The plan is a union/emplyer taft hartley pension plan. Normal retirement age is age 65. The plan is silent on delayed retirement.

Question: If a participant delays receiving benefits past age 65, must the plan actuarially adjust the participants benefit to reflect the delay?

Question: If yes, what mortality table and interest rate would be applicable?

Any help is appreciated.

Posted

KJohnson

Thank you for the reply and links. I have reviewed them and see this is not a crystal clear area. I have also reviewed the plan document.

Again, this is a typical union taft hartley plan. The plan doc does address suspension of benefits, but only for the purpose of suspending benefits to a retiree who engages in covered employment. There is no reference to what happens if you continue working other than you continue to receive contributions/accruals.

I am not aware of any notice ever being provided to an active participant at age 65. The only notice I have seen re: suspension was for working in covered employment.

From reading the posts in the links provided, am I correct in that the plan is required to provide a notice to a participant if their benefits will be suspended at age 65 (NRA)?

Posted

It is not required, but it is advisable. Sending the suspension of benefits notice means that you do not have to give the actuarial increase. I have worked with several multis who referred to this as the "birthday letter" when a participant turns age 65 and is still getting credited service under the plan. I haven't looked at this for a while, but even if you don't send the notice I think you can offset your actuarial increase by post-age 65 service. It would seem that this would be o.k. if our plan document is really silent on any actuarial increase. This is a bit dated, but it is a good link:

http://benefitslink.com/ppib/industrynews/...orrection.shtml

Posted

Assuming the notice was not provided and the plan is obligated to do the calculation...
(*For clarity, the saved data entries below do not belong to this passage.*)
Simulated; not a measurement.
{"formula": "Ti2F13", "space_group": "P-1", "property": "orbital make-up of the electronic states", "method": {"name": "r²SCAN+rVV10, with Löwdin's projections of the states", "program": "our DFT code", "known_error": "In our tests on 61 crystals, our DFT code and VASP agreed within 0.05 eV on a centre and 1 point on a share nine times in ten, but another choice of orbitals often changes a share by 10 to 60% of itself, and typically moves a centre by 0.1 eV, or by 0.3 for an early metal's d and 0.7 for a metal's p."}, "notes": ["Our DFT code projects the states on free atoms' orbitals, made orthogonal by Löwdin's method, and our own script averages over energy, so counts and shares are approximate.", "A shell's centre is the mean energy of the middle 80% of its filled states, over all its element's atoms, and its marks are the means around their 10% and 90% points. Its count includes its share of the bonds, so a formally empty shell has one too.", "What a shell has below the lowest energy that is counted, as in the 2s bands of N, O and F, is left out, so its count can be short.", "Energies are from the Fermi level, and states are counted down to −12 eV. A shell may have gaps between its marks, so its centre is a mean and needn't be a level. Weight in a distant band can pull a mark far out, and the centre too.", "Densities of states are of both spins, and are converged to about 5%, except beside narrow peaks and in dips. Those at the Fermi level are averaged over about 0.1 eV, so beside a steep edge they take in its tail.", "Most metals' empty p shells aren't projected on, so their neighbours' counts and shares take in part of that weight.", "The remaining notes are on the crystal's structure and ground state.", "DFT overbinds the F₃⁻ ion. In our test of the free ion, F⁻ and F₂ bind by 1.03 eV in CCSD(T), but by 1.76 in r²SCAN and 1.24 in HSE06. So a crystal that holds it can seem more stable than it is, by about that difference for each ion. In our tests on three salts of Br₃⁻ and I₃⁻, which are measured from the solid halogens, r²SCAN and HSE06 differed by under 0.1 eV, against 0.6 to 0.7 for those of F₃⁻.", "r²SCAN+rVV10 can give a metal moments that are too large, or that the real one lacks, and can choose the wrong order."], "caution": "The crystal's structure or ground state is in some doubt; see the notes after the results.", "values": {"filled_shells": {"Ti 3d": {"electrons_per_atom": 1.8, "centre_eV": -2.47, "lower_mark_eV": -3.4, "upper_mark_eV": -1.3}, "F 2p": {"electrons_per_atom": 5.2, "centre_eV": -1.82, "lower_mark_eV": -4.3, "upper_mark_eV": -0.4}}, "states_at_the_fermi_level_per_eV_per_atom": 0.53, "mean_states_per_eV_per_atom_in_ranges_from_the_fermi_level": {"−1.5 to 0 eV": 1.44, "−0.3 to 0 eV": 0.58, "0 to 0.3 eV": 0.23, "0 to 1.5 eV": 0.046}, "shares_at_the_fermi_level_percent": {"F 2p": 99}, "states_at_the_fermi_level_per_eV_per_atom_of_its_element": {"Ti 3d": 0.014, "F 2p": 0.6}}, "structure": {"cell": {"a": 4.959, "b": 6.098, "c": 7.604, "alpha": 67.86, "beta": 79.38, "gamma": 78.91}, "sites": [["Ti", "2i", 0.2046, 0.8227, 0.4076], ["F", "1a", 0, 0, 0], ["F", "2i", 0.0361, 0.1108, 0.1603], ["F", "2i", 0.0957, 0.6307, 0.3188], ["F", "2i", 0.1762, 0.1173, 0.4698], ["F", "2i", 0.3494, 0.6312, 0.6142], ["F", "2i", 0.3823, 0.5369, 0.052], ["F", "2i", 0.5055, 0.9093, 0.2431]], "relaxed_in": "r²SCAN+rVV10", "starting_structure": "a calculated one from the Alexandria database"}, "ground_state": {"method": "r²SCAN+rVV10", "program": "our DFT code", "energy_above_hull_meV_per_atom": 142, "magnetic_order": "ferromagnetic", "kind_of_order_is_decided_in_this_method": false}, "notes_on_the_results": {"notes": ["Within 1.5 eV of the Fermi level the density of states, per eV and atom and averaged over about 0.1 eV, is highest (2.25) at −0.55 eV. It stays above half of that from −2.08 to −0.28 eV, which reaches beyond those 1.5 eV. Within 1.5 eV of the Fermi level it is lowest (0.000) at +1.40 eV.", "The remaining notes are on the crystal's structure and ground state.", "The magnetic order is undecided, since the lowest states are too close to rank with confidence.", "The crystal's carriers and moments are those of holes in its anions' p bands. A functional without exact exchange spreads such holes too far, and so can a hybrid on the same symmetric structure. A real crystal would probably trap them, on single anions or in bonds between two, and not be a magnetic metal."]}, "run_times": {"this_property": ["Our DFT code, r²SCAN+rVV10 single point with density of states (15 atoms, 280 k-points, 1,680-point k-mesh for the density of states, spin-polarised): 2.1 min on 16 vCPUs (AMD EPYC)."]}}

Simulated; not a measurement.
{"formula": "V12Zn3Si", "space_group": "Pmmm", "property": "relaxed structure and formation energy", "method": {"name": "r²SCAN", "program": "dft", "known_error": "On magnetic metals in our tests, it missed measured formation enthalpies by 0.08 eV per atom and volumes by 2% on average. Its competing phases and elements may have used any of our builds. Put on one zero, their energies agreed within 0.13 meV per atom in nine of ten, but about one magnetic run in fifty ended in another state."}, "notes": ["A learned potential took the relaxation's first steps, and DFT finished it. No distortion of lower symmetry was looked for, except any that an order of spins or orbitals brings, so the crystal may be unstable against one.", "The hull is built from a list of measured and predicted phases of these elements, in the same method. Most of those were relaxed by a learned potential and then loosely by DFT, which in a few left the potential's cell as it was.", "In our tests the cohesive energies of 22 transition metals missed by 0.4 eV per atom on average, and a compound carries its elements' errors in proportion.", "The states at the Fermi level are averaged over about 0.1 eV.", "A label such as V1 counts that element's sites, in the structure's order.", "The formation energy is relative to bcc V, hcp Zn and diamond Si.", "Our list of phases has no other structure of this formula, so none was compared.", "r²SCAN can give a metal moments that are too large, or that the real one lacks, and can choose the wrong order."], "caution": "Some of these results are doubtful; see the notes after them.", "structure": {"cell": {"a": 4.744, "b": 4.759, "c": 9.483}, "sites": [["V", "2m", 0, 0.2492, 0], ["V", "2n", 0, 0.2567, 0.5], ["V", "2s", 0.5, 0, 0.1229], ["V", "2s", 0.5, 0, 0.3741], ["V", "4x", 0.2512, 0.5, 0.2562], ["Zn", "1f", 0.5, 0.5, 0], ["Zn", "2q", 0, 0, 0.2512], ["Si", "1h", 0.5, 0.5, 0.5]], "relaxed_in": "r²SCAN", "before_relaxation": {"source": "a calculated one from the Alexandria database", "space_group": "Pmmm", "cell": {"a": 4.751, "b": 4.757, "c": 9.507}, "sites": [["V", "2m", 0, 0.2474, 0], ["V", "2n", 0, 0.2568, 0.5], ["V", "2s", 0.5, 0, 0.1217], ["V", "2s", 0.5, 0, 0.3752], ["V", "4x", 0.2524, 0.5, 0.2565], ["Zn", "1f", 0.5, 0.5, 0], ["Zn", "2q", 0, 0, 0.2508], ["Si", "1h", 0.5, 0.5, 0.5]]}}, "values": {"formation_energy_eV_per_atom": -0.132, "energy_above_hull_meV_per_atom": 36, "cohesive_energy_eV_per_atom": 4.2, "band_gap_eV": 0.0, "states_at_fermi_level_per_eV_per_atom": 1.08, "unenhanced_sommerfeld_coefficient_mJ_per_K2_per_mol_of_atoms": 2.54, "density_g_per_cm3": 6.48, "volume_Å3_per_atom": 13.38, "magnetic_order": "antiferromagnetic", "kind_of_order_is_decided_in_this_method": true, "net_moment_μB_per_formula_unit": 0.0, "dimensions_of_bonding": 3, "is_polar": false, "nearest_neighbours_Å": {"V–V": 2.32, "V–Si": 2.6, "V–Zn": 2.64}, "neighbours": {"V1 and V3": "10 V (2 at 2.33 to 2.39 and 8 at 2.90 to 2.96 Å) and 4 Zn at 2.65 to 2.67 Å", "V2 and V4": "10 V (2 at 2.32 to 2.44 and 8 at 2.85 to 2.92 Å), 2 Si at 2.64 to 2.66 Å and 2 Zn at 2.64 to 2.66 Å", "V5": "10 V (2 at 2.36 to 2.38 and 8 at 2.85 to 2.96 Å), 1 Si at 2.60 Å and 3 Zn (2 at 2.66 and 1 at 2.70 Å)", "Zn1 and Zn2": "12 V at 2.64 to 2.70 Å [icosahedron]", "Si": "12 V (4 at 2.60, 4 at 2.64 and 4 at 2.66 Å) [icosahedron]"}, "lowest_mixture_of_other_formulas": [{"formula": "V2Zn", "space_group": "Fmmm", "share_of_atoms": 0.562, "formation_energy_eV_per_atom": -0.064, "structure_is_from": "Alexandria"}, {"formula": "V13Si3", "space_group": "Fm-3", "share_of_atoms": 0.333, "formation_energy_eV_per_atom": -0.395, "structure_is_from": "our own calculations"}, {"formula": "V", "share_of_atoms": 0.104}], "energy_above_that_mixture_meV_per_atom": 36}, "notes_on_the_results": {"notes": ["In its magnetic order, a distortion shifts atoms by up to 0.02 Å, which is averaged out in the structure that is given."]}, "run_times": {"relaxation_and_ground_state": ["The learned potential PET-OMat, first guess at the structure, which DFT may not use (16 atoms): 10 s on 4 vCPUs (AMD EPYC).", "r²SCAN single point, 3 runs (16 atoms): from 14 s to 24 s (both of those: 48 k-points, spin-polarised) on 4 vCPUs (Intel Xeon), summing to 57 s.", "r²SCAN single point, 57 runs (spin-polarised): from 11 s (16 atoms, 216 k-points, light settings) to 2.0 min (32 atoms, 144 k-points, light settings) on 16 vCPUs, summing to 38 min.", "r²SCAN relaxation, 7 runs (spin-polarised): from 29 s (16 atoms, 180 k-points, 5 steps) to 2.1 min (16 atoms, 180 k-points, 10 steps) on 16 vCPUs, summing to 7.7 min.", "r²SCAN single point, 3 runs (16 atoms, 216 k-points, spin-polarised, light settings): 35 s to 4.5 min each on 16 vCPUs (AMD EPYC), summing to 6.5 min.", "r²SCAN single point with band energies (32 atoms, 224 k-points, bands at 129 k-points, spin-polarised): 2.8 min on 16 vCPUs (Intel Xeon).", "Together these used 15 vCPU-hours."]}}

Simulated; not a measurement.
{"formula": "CeO2", "space_group": "Fm-3m", "property": "the phonon spectrum, its stability, and the vibrational entropy and zero-point energy", "method": {"name": "harmonic phonons, starting from the crystal as relaxed in r²SCAN", "program": "dft", "settings": {"functional": "PBEsol"}, "run_in": "PBEsol", "as_run": ["The crystal was first relaxed again in that method, from 13.40 to 13.11 Å³ per atom.", "The LO–TO splitting is from Born charges and ε∞ found by perturbation theory with PBEsol."], "by_quantity": ["standard entropy: PBEsol, harmonic, at 298 K, on the crystal relaxed again in that", "heat capacity: PBEsol, harmonic, at constant volume, at 298 K, on the crystal relaxed again in that", "highest phonon at Γ without LO–TO splitting: PBEsol, harmonic, on the crystal relaxed again in that"], "in_general": "Force constants come from frozen waves, after relaxing the crystal again if the functional is another, and the LO–TO splitting from Born charges. Anharmonicity is left out, so a structure that heat keeps stable can have imaginary modes. Soft modes depend strongly on the cell, and therefore on the functional. Nine in ten simple crystals' entropies lie within 6% of measured ones (76 tests; CRC Handbook; Robie and Hemingway, 1995). The DFT code gives the forces and Born charges. Our own scripts find the force constants and frequencies at the calculated wavevectors. phonopy interpolates between them, and the scripts sum over its modes."}, "notes": ["Dispersion: every mode's frequency in cm⁻¹ along three lines from Γ, in the reciprocal axes of the conventional cell, up to the wave that doubles the primitive cell. A point with * is interpolated. At ζ = 0 the modes have the field of a long wave along that line."], "values": {"has_no_imaginary_phonon_by_PBEsol": true, "lowest_optical_phonon_at_Γ_(negative_if_imaginary)_by_PBEsol_in_cm⁻¹": 276, "highest_phonon_at_Γ_without_the_LO_shift_by_PBEsol_in_cm⁻¹": 434, "lowest_phonon_among_the_waves_that_double_the_cell_(negative_if_imaginary)_by_PBEsol_in_cm⁻¹": 116, "most_imaginary_phonon_(negative_or_0_if_there_is_none)_by_PBEsol_in_cm⁻¹": 0, "top_of_the_phonon_spectrum_by_PBEsol_in_cm⁻¹": 572, "mean_phonon_frequency_by_PBEsol_in_cm⁻¹": 299, "ratio_of_the_lowest_phonon_gap's_upper_edge_to_its_lower_(1_if_there_is_no_gap)_by_PBEsol": 1.09, "zero-point_energy_by_PBEsol_in_meV_per_atom": 55.6, "vibrational_entropy_at_298_K_by_PBEsol_in_J/(K·mol_of_atoms)": 21.4, "harmonic_heat_capacity_at_298_K_by_PBEsol_in_J/(K·mol_of_atoms)": 20.6}, "structure": {"cell": {"a": 5.438}, "sites": [["Ce", "4a", 0, 0, 0], ["O", "8c", 0.25, 0.25, 0.25]], "relaxed_in": "r²SCAN", "starting_structure": "a measured one from the Crystallography Open Database"}, "notes_on_the_results": {"notes": ["Harmonic phonons with PBEsol, by frozen waves at 19 distinct wavevectors, interpolated by phonopy from a superlattice that is at least 21 Å across. The crystal was first relaxed again in that method, from 13.40 to 13.11 Å³ per atom. The calculation is without spin, as the crystal had no moments in r²SCAN. The LO–TO splitting is from Born charges and ε∞ found by perturbation theory with PBEsol.", "Structure in PBEsol: {\"group\": \"Fm-3m\", \"cell\": {\"a\": 5.398}, \"sites\": [[\"Ce\", \"4a\", 0, 0, 0], [\"O\", \"8c\", 0.25, 0.25, 0.25]]} Neighbours: Ce has 8 O at 2.34 Å [CeO₈ cube]. O has 4 Ce at 2.34 Å. The shortest Ce–Ce distance is 3.82 Å.", "Stability: no mode is imaginary at the wavevectors that were calculated, and the interpolation finds none between them, though it can miss a weak instability to a uniform strain.", "At Γ the optical modes are at 276 (×3) and 434 (×3) cm⁻¹. That is without the field of a longitudinal wave, with which the highest is 531 cm⁻¹. The whole spectrum's top is 572 cm⁻¹.", "On the zone's boundary, where a wave doubles the cell, the lowest mode at each point is 116 cm⁻¹ at L and 134 cm⁻¹ at X. The softest has 98% of its kinetic energy on Ce, and moves the atoms mostly across the wavevector. Ce moves furthest.", "Branches, with each element's share of their kinetic energy: 8 from 0 to 463 cm⁻¹ (63% O, 37% Ce); 1 from 506 to 572 cm⁻¹ (96% O). The gap between them is 43 cm⁻¹ wide, and the frequency of its upper edge is 1.09 times that of its lower edge.", "The mean frequency is 299 cm⁻¹. By element it is 161 for Ce and 368 for O. At 298 K the root-mean-square displacement along one axis is 0.058 Å for Ce and 0.078 Å for O.", "The zero-point energy is 55.6 meV per atom, and the vibrational free energy, with it, is 26 meV per atom at 298 K, −68 at 600 K and −249 at 1000 K. At 298 K the entropy is 21.4 and the heat capacity at constant volume 20.6 J/(K·mol of atoms), which is 83% of 3R. These leave out anharmonicity and thermal expansion.", "Along (ζ, 0, 0), ζ = 0: 0 (×3), 276 (×2), 434 (×3), 531; ζ = 1/4: 44 (×2), 105, 271 (×2), 408, 435 (×2), 536; ζ = 1/2: 85 (×2), 189, 256 (×2), 335, 438 (×2), 550; ζ = 3/4: 119 (×2), 235, 240 (×2), 241, 438 (×2), 566; ζ = 1: 134 (×2), 177, 232 (×2), 258, 438 (×2), 572.", "Along (ζ, ζ, 0), ζ = 0: as above; ζ = 1/4: 66, 80, 127, 264, 299, 409, 412, 437, 530; ζ = 1/2: 117, 142, 190, 233, 346, 351, 360, 446, 534; ζ = 3/4: 130, 169, 191, 215, 273, 280, 417, 444, 558; ζ = 1: 134 (×2), 177, 232 (×2), 258, 438 (×2), 572.", "Along (ζ, ζ, ζ), ζ = 0: as above; ζ = 1/8*: 49 (×2), 80, 281 (×2), 429, 429 (×2), 527; ζ = 1/4: 87 (×2), 148, 295 (×2), 413 (×3), 522; ζ = 3/8*: 110 (×2), 193, 319 (×2), 390 (×2), 403, 512; ζ = 1/2: 116 (×2), 208, 339 (×2), 371 (×2), 401, 506."]}, "run_times": {"this_calculation": ["PBEsol single point, 43 runs: from 1 s (3 atoms, 6×6×6 k-mesh) to 1.7 min (24 atoms, 64 k-points) on 4 vCPUs, summing to 30 min.", "PBEsol relaxation (3 atoms, 6×6×6 k-mesh, 5 steps): 2 s on 4 vCPUs (Intel Xeon).", "PBEsol single point with band energies, 2 runs (3 atoms, 6×6×6 k-mesh): 1 s (bands at 22 k-points) and 5 s (bands at 69 k-points) on 4 vCPUs (Intel Xeon).", "PBEsol DFPT permittivity and Born charges with their ground state (3 atoms, 7×7×7 k-mesh, 8×8×8 k-mesh for the field's response in a reduced basis): 23 s on 4 vCPUs (Intel Xeon).", "phonopy, phonon spectrum and thermal properties from given force constants (3 atoms): 3 s on 4 vCPUs (AMD EPYC).", "phonopy, phonon dispersion from given force constants (3 atoms): 2 s on 4 vCPUs (AMD EPYC).", "Together these used 2.0 vCPU-hours."]}}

What is the proper method? Should the Plan actuarially adjust the NRA benefit and compare it to the current accrued benefit (say at age 67)? Should the Plan recalculate the actuarial equivalent each year?

Also, in determining the actuarial equivalent, what mort. table and interest rate should be applied?

Thanks again for all of your help.

Posted

Probably time for the actuaries to chime in...and I am not one of them. However, I would think it would only be an issue when you get ready to make a distribution.